Apple has removed a popular Quran app from its Chinese app store at the behest of state censors, according to the company behind the app.
Quran Majeed — a reader app for the Muslim sacred text with nearly one million users in China — was removed from Apple’s Chinese app store at the request of the Cyberspace Administration of China, the app’s developer told The Post on Friday.
It’s unclear exactly why Chinese authorities allegedly asked Apple to remove the app, but the country’s government is known to discriminate against Muslims. China has demolished mosques, imprisoned Uighur Muslims in detention camps and allegedly forced Muslim women to undergo abortions in what some of the country’s critics say is a campaign of genocide.
Apple did not immediately reply to a request for comment on the app’s removal, which was first reported by the BBC.

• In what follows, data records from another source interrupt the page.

Computed values

According to DFT-LDA, TiSe$_{3}$ (titanium triselenide) (space group P2$_{1}$/m, no. 11) has a density of states within about 0.4 eV of the Fermi level of 0.199 states/eV per atom.
At the SOGGA11 level, the Sb$_\text{Sn}$ defect in Ti$_{2}$ZnSn (space group P4/mmm, no. 123) (1 out of 8) shows a substitution energy of -0.03 eV.
At the HSE06 hybrid DFT level, the (0 0 1) face of MgPb$_{2}$S$_{3}$ (space group Immm, no. 71) (d$_{slab}$ = 12.2 Å) shows a mean distance to the nearest neighbour of 2.685 Å, a distance between the film's outermost nuclei of 10.13 Å and a shortest distance between two atoms of 2.459 Å.
At the r2SCAN meta-GGA level, the Al$_\text{Ge}$ defect in Mo$_{2}$GeSi$_{3}$ (space group P4mm, no. 99) (1 out of 4) shows a density of states within about 0.4 eV of the Fermi level of 0.211 states/eV per atom.
At the r2SCAN meta-GGA level, a neutral Pt vacancy in Pt2CuAl (space group Pmmm) (32-atom cell) shows a mean outward shift of the defect site's first shell of neighbours of -0.051 Å and a largest shift of a host atom of 0.115 Å.
At the revTPSS level, the Br$_\text{Se}$ defect (site 2 of 4) in Ti$_{3}$Te$_{2}$Se$_{2}$ (space group Pm, no. 6) (25% Br doping) shows a density of states within about 0.4 eV of the Fermi level of 0.699 states/eV per atom.
According to r2SCAN meta-GGA, a neutral N vacancy (site 1 of 5) in InGa5N5Sb (space group P3m1) (36-atom cell) has a density of states within about 0.4 eV of the Fermi level of 0.088 states/eV per atom.
At the LAK level, Sn substituting for Sb in Pd2SbTe3 (space group P-3) (1 in 6) shows a density of states within about 0.4 eV of the Fermi level of 0.434 states/eV per atom.
At the r2SCAN meta-GGA level, Ba$_{3}$Ag$_{2}$Au$_{2}$In$_{2}$ (space group Cm, no. 8) shows a mean distance from Au to its 4 nearest neighbours of 3.008 Å and a mean distance from Ag to its 4 nearest neighbours of 3.008 Å.
According to DFT (PBEsol), Fe$_{5}$Si$_{2}$Ge (space group I4/mmm, no. 139) has an energy of mixing from Fe5Si3 and Fe5Ge3 in the Im-3m structure of 14.10 meV/atom.
At the r2SCAN+D3(BJ) level, a neutral O vacancy (site 1 of 3) in Na3InP2O8 (space group C2/m) (42-atom cell, from the pure elements) (remark: doubtful: it includes the strain energy of another functional's geometry) shows a formation energy of 4.87 eV.
According to r2SCAN meta-GGA, LiYF$_{4}$ (yttrium lithium fluoride) (space group I4$_{1}$/a, no. 88) has a volume of 11.9 Å³ per atom. In the lab, it shows a volume of 11.93 Å³/atom (diffraction).
According to PET-OMAD-S (machine-learned potential), the Va$_\text{S}^{0}$ defect (site 1 of 2) in Zr$_{2}$InS$_{4}$ (space group P2/m, no. 10) (supercell size: 28 atoms, reference: pure elements) has a formation energy of 3.52 eV.
At the rev-vdW-DF2 level, the (0 0 1) face of IrNi$_{2}$ (space group I4/mmm, no. 139) (d$_{slab}$ = 20.6 Å) (remark: doubtful: it includes the strain energy of another functional's geometry) shows a surface energy of 2.49 J/m².
At the PET-MAD-S 1.6 (machine-learned potential) level, the (11$\bar{2}$0) face of Ba$_{2}$ZnAl (space group R3m, no. 160) (d$_{slab}$ = 6.7 Å) shows a surface energy of 0.50 J/m².
At the PBEsol+DMFT level, the (1 0 1) face of Ti$_{4}$CoBi$_{2}$ (space group I4/mcm, no. 140) (d$_{slab}$ = 4.4 Å) shows a theoretical band gap of 0.00 eV.
According to r2SCAN+D3(BJ), a neutral Ti interstitial in TiMo3Se8 (space group P-6m2) (36-atom cell) (remark: doubtful: the cells may differ in a second way, such as a distortion that only some of them made, so their differences needn't come from the stated change) has a largest shift of a host atom of 1.462 Å.
At the HSE06 hybrid DFT level, Pb substituting for Tl in a sheet of CaTlI3 (1 in 6) shows a theoretical widest gap near the Fermi level of 2.160 eV, a theoretical gap between filled and empty levels of 1.647 eV, a net spin moment of the cell of 1 μB and a largest spin moment on one atom of 0.458 μB.
At the vdW-DF-C09 level, the (110) surface of LiScIrSb (space group F-43m) (6.8 Å film) (remark: doubtful: it includes the strain energy of another functional's geometry) shows a surface energy of 1.52 J/m².
According to DFT-LDA, NaLiH$_{2}$Se$_{2}$ (space group Pnn2, no. 34) has a mean electron effective mass of 0.35 electron masses.
According to r2SCAN meta-GGA, the (1 1 0) face of VAlO$_{3}$ (space group P2$_{1}$/m, no. 11) (d$_{slab}$ = 10.4 Å) (remark: not the ground state) has an electron affinity of 4.06 eV.
At the DFT (PBEsol) level, the (101) surface of Rb2TeBr4I2 (space group I4/m) (12.7 Å film) shows an ionization potential of 5.88 eV.
According to vdW-DF3-opt2, the (110) surface of Cd2SnO4 (space group Pbam) (9.7 Å film) (remark: doubtful: it includes the strain energy of another functional's geometry) has a surface energy of 1.30 J/m².
At the r2SCAN meta-GGA level, ZrCuGeAs (space group P4/nmm, no. 129) shows a volume of 16.6 Å³ per atom.
At the DFT (PBEsol) level, BiInO$_{3}$ (bismuth indate) (space group R3c, no. 161) shows a formation energy of -1.47 eV per atom.
At the DFT (PBEsol) level, the (1 1 0) face of Cs$_{2}$NaScH$_{6}$ (space group Fm$\bar{3}$m, no. 225) (d$_{slab}$ = 6.3 Å) shows an ionization potential of 4.63 eV.
According to HSE06 hybrid DFT, the (100) surface of TaCo5 (space group Cmmm) (3.6 Å film) has a density of states within about 0.2 eV of the Fermi level of 0.377 states/eV per atom and a largest spin moment on one atom of 2.269 μB.
At the DFT (PBEsol) level, the F$_\text{O}$ defect (next to 1 Ti) in Ba$_{3}$ZrTi$_{2}$O$_{9}$ (space group Amm2, no. 38) (1 out of 18) shows a theoretical widest gap near the Fermi level of 1.920 eV and a theoretical gap between filled and empty levels of 0.000 eV.
At the DFT (PBEsol) level, Ni$_{3}$Ag$_{3}$Sn$_{2}$ (space group R$\bar{3}$m, no. 166) shows a volume of 15.5 Å³ per atom.
According to DFT (PBEsol), P substituting for S in BiGaO2S (space group P4mm) (1 in 6) has a substitution energy of 2.49 eV.
According to PBEsol+DMFT, Li$_{2}$Cd$_{2}$Ti (space group P4/m, no. 83) has a theoretical band gap of 0.00 eV.
At the r2SCAN+rVV10+SOC level, the (10$\bar{1}$0) face of YAuSi (space group P$\bar{6}$2m, no. 189) (d$_{slab}$ = 12.0 Å) shows a work function of 2.98 eV.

“Quran Majeed app was removed from the China app store,” said Hasan Shafiq Ahmed, a spokesperson for the Pakistan-based developer behind the app, in an email to The Post. “Apple advised us to contact the Cyberspace Administration of China.”

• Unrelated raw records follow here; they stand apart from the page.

{"compound": "P-phase NaNbO3", "space_group": "Pbcm, orthorhombic", "experimental value": "band gap = 3.4 eV (photoconductivity)", "method": "DFT-HSE06", "computed band-gap energy [eV]": 3.87}
{"compound": "ZnW2S7", "space_group": "C2, monoclinic", "method": "DFT-HSE06", "computed band-gap energy [eV]": 1.77}
{"compound": "TlCuRh2Se4", "space_group": "R3m, rhombohedral", "method": "DFT-HSE06", "computed band-gap energy [eV]": 0.11}
{"compound": "ScBeAlC2", "space_group": "P3m1", "method": "DFT-HSE06", "computed band-gap energy [eV]": 1.02}
{"compound": "NaBiO3", "space_group": "Cmcm", "experimental value": "NaBiO3 (R-3): band gap = 2.62 eV", "method": "DFT-HSE06", "computed band-gap energy [eV]": 1.85}
{"compound": "PbZnTeO6", "space_group": "P312, trigonal", "method": "DFT-HSE06", "computed band-gap energy [eV]": 0.82}
{"compound": "LaCd3P3", "space_group": "P63/mmc", "experimental value": "band gap = 0.73 eV (hexagonal ScAl3C3-type, powder, diffuse reflectance)", "method": "DFT-HSE06", "computed band-gap energy [eV]": 1.13}
{"compound": "ErCr4Al8", "space_group": "I4/mmm, tetragonal", "method": "DFT-r2SCAN", "remark": "4f levels left out", "computed band-gap energy [eV]": 0.00}
{"compound": "ErAuIn", "space_group": "P-62m, hexagonal", "method": "DFT-r2SCAN", "remark": "4f levels left out", "computed band-gap energy [eV]": 0.00}
{"compound": "LaSI", "space_group": "P4/nmm, tetragonal", "method": "r²SCAN+D4", "computed band-gap energy [eV]": 2.77}
{"compound": "Ga4Zr2SnO12", "space_group": "C2/m, monoclinic", "method": "DFT-HSE06", "computed band-gap energy [eV]": 4.38}
{"compound": "BaBeSi", "space_group": "P63/mmc, hexagonal", "method": "DFT-HSE06", "computed band-gap energy [eV]": 0.00}
{"compound": "Ac2AsBr2", "space_group": "P-3m1", "method": "vdW-DF3-opt2", "computed band-gap energy [eV]": 0.00}
{"compound": "Rb3BrCl2", "space_group": "P4/mmm, tetragonal", "method": "DD-r²SCANH with spin-orbit coupling", "computed band-gap energy [eV]": 7.49}
{"compound": "Li2Ca4O5", "space_group": "P-3m1", "method": "an optimally tuned hybrid", "computed band-gap energy [eV]": 6.75}
{"compound": "Ni3CdN", "space_group": "Pm-3m", "method": "DFT-PBE", "computed band-gap energy [eV]": 0.00}
{"compound": "Sr2InN", "space_group": "Pmma, orthorhombic", "method": "DFT-HSE06", "computed band-gap energy [eV]": 0.00}
{"compound": "ZnTeO4", "space_group": "P21/c", "method": "DFT-HSE06", "computed band-gap energy [eV]": 2.51}
{"compound": "Sc6TeO12", "space_group": "R-3, rhombohedral", "method": "DFT-HSE06", "computed band-gap energy [eV]": 5.41}
{"compound": "BaCa2Te3", "space_group": "I4/mmm", "method": "r²SCAN+rVV10", "computed band-gap energy [eV]": 1.83}
{"compound": "K3Cu3Se2S", "space_group": "Pmmn, orthorhombic", "method": "DFT-HSE06", "computed band-gap energy [eV]": 1.67}
{"compound": "PuCo3", "space_group": "C2/m, monoclinic", "method": "DFT-r2SCAN", "computed band-gap energy [eV]": 0.00}
{"compound": "Na4WO5", "space_group": "C2/c, monoclinic", "method": "DFT-r2SCAN", "computed band-gap energy [eV]": 4.39}
{"compound": "ferroelectric NaNO2", "experimental value": "optical gap = 3.14 eV (single crystal, 298 K, approximate, optical absorption edge)", "method": "DFT-HSE06", "computed band-gap energy [eV]": 4.40}
{"compound": "Hg2P2Se6", "space_group": "C2/c, monoclinic", "method": "HSE06+D3", "computed band-gap energy [eV]": 1.91}
{"compound": "cotunnite HfO2", "space_group": "Pnma", "experimental value": "HfO2 (amorphous): band gap = 5.7 eV (electron energy loss spectroscopy)", "method": "DFT-r2SCAN", "computed band-gap energy [eV]": 3.97}
{"compound": "CuI", "space_group": "Pbam", "experimental value": "CuI (cubic (Td)): band gap = 3.12 eV (single crystal, direct)", "method": "DFT-HSE06", "computed band-gap energy [eV]": 2.75}
{"compound": "PbTaF9", "space_group": "C2/c, monoclinic", "method": "DFT-HSE06", "computed band-gap energy [eV]": 2.75}
{"compound": "defect chalcopyrite HgGa2Se4", "experimental value": "band gap = 1.8 eV (powder, 295 K, diffuse reflectance)", "method": "DFT-HSE06", "computed band-gap energy [eV]": 1.77}
{"compound": "Li7O2I3", "space_group": "I4/mmm, tetragonal", "method": "r²SCAN+D4", "computed band-gap energy [eV]": 4.78}
{"compound": "Tl3PS4", "space_group": "I-43m", "experimental value": "Tl3PS4 (Pnma): band gap = 2.0 eV (from S K emission and absorption edges, error 0.2 eV, X-ray emission and absorption)", "method": "DFT-HSE06", "computed band-gap energy [eV]": 2.44}
{"compound": "RhTeCl", "space_group": "Pmmn, orthorhombic", "experimental value": "RhTeCl (Cm): band gap = 0.7 eV (295 K, transmission EELS onset)", "method": "vdW-DF-cx", "computed band-gap energy [eV]": 0.00}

“We are trying to get in touch with [cyberspace administration] and relevant Chinese authorities to move forward so Quran Majeed app can be restored,” he added.
The Cyberspace Administration of China did not immediately return a call from The Post requesting comment.

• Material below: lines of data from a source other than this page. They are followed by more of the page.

| crystal | space group | case | functional | remark | result |
|---|---|---|---|---|---|
| clean (110) facet of W | - | reaction [C5H14NSi]* + HfI4 → I* + [C5H14NSi]HfI3* at a full inhibitor layer of (dimethylamino)trimethylsilane (bound by SiMe3(NMe2) → SiC5H14N* + ½ H2; 2.0 per nm²), 1.48 nm² supercell | r²SCAN+rVV10 | not checked against measurements; the top may be a constrained point on the way into the layer | energy of the transition state with respect to the separated reactants 0.57 eV; barrier height measured from the adsorbed state 1.03 eV |
| BaCuSb | P63/mmc | r2SCAN structure | r²SCAN with spin–orbit coupling + Boltzmann transport with a constant mean free path | the same calculation in r2SCAN missed its lab check; without dispersion, so weakly bound layers or chains may lie too far apart; its Fermi surface is small, so slight doping could change this greatly; it has a gap, or nearly one, in some functional, so may be no metal; the mean Hall coefficient's sign depends on the scattering that is assumed; so anisotropic that a polycrystal's value can lie far from the mean | low-field ordinary Hall constant at 295 K for a field applied along the a direction (positive if hole-like) -211 ×10⁻¹⁰ m³/C; low-field ordinary Hall coefficient R_H at 295 K for B ∥ c 58.8 ×10⁻¹⁰ m³/C; ordinary ⟨R_H⟩ (295 K, B → 0, orientation average) -121 ×10⁻¹⁰ m³/C |
| TiO2 with a rutile-type crystal structure | - | (101) thin film with in-plane lattice fixed to that of RuO2, P21/c structure, axes as in undistorted rutile | GGA-PBEsol | the same calculation in r2SCAN+rVV10 missed its lab check; r2SCAN+rVV10 missed a lab check of how strain shifts anatase's soft mode; undoped rutile TiO2 comes out much too soft | soft TO mode frequency for E ∥ a 83 1/cm; b-axis soft-mode frequency 132 1/cm; soft-mode frequency ω_s in the c direction 83 1/cm; fraction of the a-axis ionic permittivity due to the soft mode 0.68; b-axis soft-mode contribution normalized to the b-axis ionic dielectric constant 0.90; soft-mode fraction of the ionic dielectric constant along c 0.67 |
| Si(100) slab with HCl uptake of 1.7 molecules per square nanometre, built from the bare p(2×2) surface with buckled dimers | - | 1.18 nm² surface cell | r²SCAN+rVV10 | from a provisional projection | arithmetic mean of the H-Si ICOHP over added H atoms bonded to 1 Si -6.12 eV; average covalent bond order ICOBI between H and Si for newly added H bonded to 1 Si 0.94 |
| isolated neutral Ge–La atom pair | - | lowest state found, referenced to the free atoms | scalar-relativistic MP2 | not checked against measurements | pair interaction energy at an interatomic distance of 1 Å 202.8 eV; pair interaction energy at an interatomic distance of 1.1 Å 135.0 eV; pair interaction energy at an interatomic distance of 1.2 Å 90.93 eV; pair interaction energy at an interatomic distance of 1.3 Å 61.16 eV; pair interaction energy at an interatomic distance of 1.4 Å 40.76 eV; pair interaction energy at an interatomic distance of 1.8 Å 5.664 eV |
| [Ru(C3H2O4)(OH)(H2O)3] in water | - | octahedral, doublet, ligand bound by 2 carboxyl O; ligand, in any protonation state: malonate | ωB97M-V/SMD//B3LYP-D4 with no outer waters | - | lowest Wiberg bond index (WBI) among the Ru–carboxyl O bonds 0.41; largest ruthenium–carboxyl oxygen Wiberg bond order 0.49; WBI of the Ru–O(hydroxide) bond 0.75; smallest Wiberg bond order among the Ru–OH2 bonds 0.26; Ru–H₂O Wiberg bond order (highest value) 0.30 |
| [Ga(H2NSO3)(H2O)5]²⁺(aq) | - | octahedral, singlet, ligand bound by 1 sulfuryl O; ligand, in any protonation state: sulfamate | B3LYP-D4/C-PCM with no outer waters | - | largest harmonic vibrational wave number ν̃ 3786 1/cm |
| interstitial H near the interface of SiO2 on the polar faces of Al0.25Ga0.75N | - | 4.8 Å into the Al0.25Ga0.75N from interface 2, the N face, (000-1), of Al0.25Ga0.75N against SiO2, bonded to 1 N at charge +1, bonded to 2 Al + 1 Ga at charge -1 | TASK | one site in one model; a metastable level in HSE06; the same calculation in HSE06 missed its lab check | ε(0/-1) − E_VBM, Al0.25Ga0.75N 1.30 eV |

The Council on American–Islamic Relations, a Washington, DC-based civil rights group, accused Apple of enabling genocide and called on the company to reverse the decision.
“Apple is enabling China’s religious persecution, including the ongoing genocide of Uyghur Muslims,” said the group’s national deputy director, Edward Ahmed Mitchell, in a statement. “If American corporations don’t grow a spine and stand up to China right now, they risk spending the next century subservient to the whims of a fascist superpower.”
This is not the first time Apple has been accused of bowing to the Chinese government’s demands for censorship.
Earlier this year, human rights researchers found that Apple bans Chinese customers from engraving phrases like “human rights,” “freedom of the press” and references to the Dalai Lama and Tiananmen Square massacre on its devices.
And in 2019, Apple allegedly helped Hong Kong police suppress pro-democracy protesters by banning an app used to organize protests.